▸ Exercise passage:
----
The yarn cost is calculated from the pattern’s smallest size and the yarn’s cheapest product type. Looking for an even better price? You might find it on the DROPS Deals!

Pattern instructions

NOTE: This pattern is written in British English. All measurements in charts are in cm. Convert from cm to inches here. There are different terms for crocheting in British and American English. If this pattern includes crochet, convert "crochet terms" here. See this pattern in American English here..
RIDGE/GARTER STITCH (worked back and forth):
1 ridge = Knit 2 rows.

RIDGE/GARTER STITCH (worked in the round):
1 ridge = 2 rounds. Knit 1 round and purl 1 round.

PATTERN:
See diagram A.1. The diagram shows all the rows in the pattern from the right side.

INCREASE TIP:
To work out how to increase evenly, count the total number of stitches on the needle (e.g. 62 stitches), minus the bands (e.g. 8 stitches) and divide the remaining stitches by the number of increases to be made (e.g. 14) = 3.9. In this example, you increase after approx. each 4th stitch and do not increase over the bands. Increase 1 stitch by making 1 yarn over, on the next row purl the yarn overs twisted to prevent holes.

RAGLAN:
All increases are worked from the right side! Increase 1 stitch on each side of A.1 in each transition between body and sleeves. Increase 1 stitch by making 1 yarn over (= 2 stitches increased in each raglan line). On the next row/round work the yarn overs twisted to prevent holes – the increased stitches are worked in stocking stitch.
----
▸ Exercise set:
A – According to the knitting pattern, what units are used for the measurements in the charts?
B – Explain why the knitting pattern has you work the yarn overs twisted on the row or round after a raglan increase.

▸ Dataset extract:
----
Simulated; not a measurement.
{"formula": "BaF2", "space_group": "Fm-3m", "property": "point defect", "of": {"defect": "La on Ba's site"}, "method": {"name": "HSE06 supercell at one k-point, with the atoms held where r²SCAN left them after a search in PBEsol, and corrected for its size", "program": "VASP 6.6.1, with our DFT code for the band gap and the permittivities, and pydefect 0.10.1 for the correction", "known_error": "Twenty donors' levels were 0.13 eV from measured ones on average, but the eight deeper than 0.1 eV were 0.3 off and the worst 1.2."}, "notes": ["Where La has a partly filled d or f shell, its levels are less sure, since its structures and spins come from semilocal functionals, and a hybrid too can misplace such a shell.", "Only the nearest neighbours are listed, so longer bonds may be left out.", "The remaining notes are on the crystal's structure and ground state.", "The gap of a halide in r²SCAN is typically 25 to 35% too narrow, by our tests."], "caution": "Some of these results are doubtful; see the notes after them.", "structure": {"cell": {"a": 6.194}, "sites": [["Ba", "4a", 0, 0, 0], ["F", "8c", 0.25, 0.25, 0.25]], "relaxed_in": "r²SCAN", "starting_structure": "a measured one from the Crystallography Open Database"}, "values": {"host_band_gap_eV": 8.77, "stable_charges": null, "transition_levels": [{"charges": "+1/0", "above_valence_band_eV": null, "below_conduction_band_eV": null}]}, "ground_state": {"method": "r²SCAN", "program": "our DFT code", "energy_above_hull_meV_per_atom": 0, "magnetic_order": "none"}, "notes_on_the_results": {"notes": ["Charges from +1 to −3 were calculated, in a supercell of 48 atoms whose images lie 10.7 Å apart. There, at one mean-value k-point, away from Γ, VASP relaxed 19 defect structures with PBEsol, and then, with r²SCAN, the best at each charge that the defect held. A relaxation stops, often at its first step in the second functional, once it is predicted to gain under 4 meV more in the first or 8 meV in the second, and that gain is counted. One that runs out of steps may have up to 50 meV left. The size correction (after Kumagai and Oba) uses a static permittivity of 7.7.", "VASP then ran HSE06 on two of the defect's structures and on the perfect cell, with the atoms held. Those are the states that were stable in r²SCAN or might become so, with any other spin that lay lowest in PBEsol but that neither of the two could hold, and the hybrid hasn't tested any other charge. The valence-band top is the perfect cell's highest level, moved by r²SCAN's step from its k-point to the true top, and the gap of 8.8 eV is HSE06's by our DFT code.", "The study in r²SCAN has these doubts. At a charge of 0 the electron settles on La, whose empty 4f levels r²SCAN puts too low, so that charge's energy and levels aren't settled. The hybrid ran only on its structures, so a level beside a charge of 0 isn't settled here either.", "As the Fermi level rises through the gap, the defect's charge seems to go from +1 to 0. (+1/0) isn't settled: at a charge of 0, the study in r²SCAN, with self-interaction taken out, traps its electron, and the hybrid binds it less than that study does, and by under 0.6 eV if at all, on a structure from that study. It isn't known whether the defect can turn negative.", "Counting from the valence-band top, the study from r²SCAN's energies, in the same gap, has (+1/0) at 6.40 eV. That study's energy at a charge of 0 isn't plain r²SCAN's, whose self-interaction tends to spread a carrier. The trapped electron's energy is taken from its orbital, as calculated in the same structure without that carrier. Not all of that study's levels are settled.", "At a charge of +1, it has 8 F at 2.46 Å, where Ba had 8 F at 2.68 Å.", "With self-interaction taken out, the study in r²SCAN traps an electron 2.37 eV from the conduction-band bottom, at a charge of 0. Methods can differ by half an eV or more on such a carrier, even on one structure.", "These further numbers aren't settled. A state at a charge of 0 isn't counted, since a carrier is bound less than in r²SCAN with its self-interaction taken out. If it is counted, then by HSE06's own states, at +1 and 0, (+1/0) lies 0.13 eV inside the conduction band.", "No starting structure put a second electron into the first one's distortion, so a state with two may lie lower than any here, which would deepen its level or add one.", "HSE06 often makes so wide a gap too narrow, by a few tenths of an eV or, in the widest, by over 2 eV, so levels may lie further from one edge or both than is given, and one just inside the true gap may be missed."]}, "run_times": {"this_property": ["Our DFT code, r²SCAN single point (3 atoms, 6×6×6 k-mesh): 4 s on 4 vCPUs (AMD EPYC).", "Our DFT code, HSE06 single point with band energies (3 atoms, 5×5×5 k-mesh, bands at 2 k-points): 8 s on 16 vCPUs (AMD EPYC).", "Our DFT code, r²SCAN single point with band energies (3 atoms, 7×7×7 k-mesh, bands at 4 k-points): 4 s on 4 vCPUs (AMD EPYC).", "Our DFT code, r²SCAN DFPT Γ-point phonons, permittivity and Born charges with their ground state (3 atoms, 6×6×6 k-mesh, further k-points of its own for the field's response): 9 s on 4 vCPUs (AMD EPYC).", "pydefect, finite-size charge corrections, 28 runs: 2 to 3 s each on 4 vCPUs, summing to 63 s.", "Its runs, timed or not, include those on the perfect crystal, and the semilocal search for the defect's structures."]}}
----
▸ Results for the exercise:
A – Centimeters (cm).

B – The yarn overs are worked twisted to prevent holes.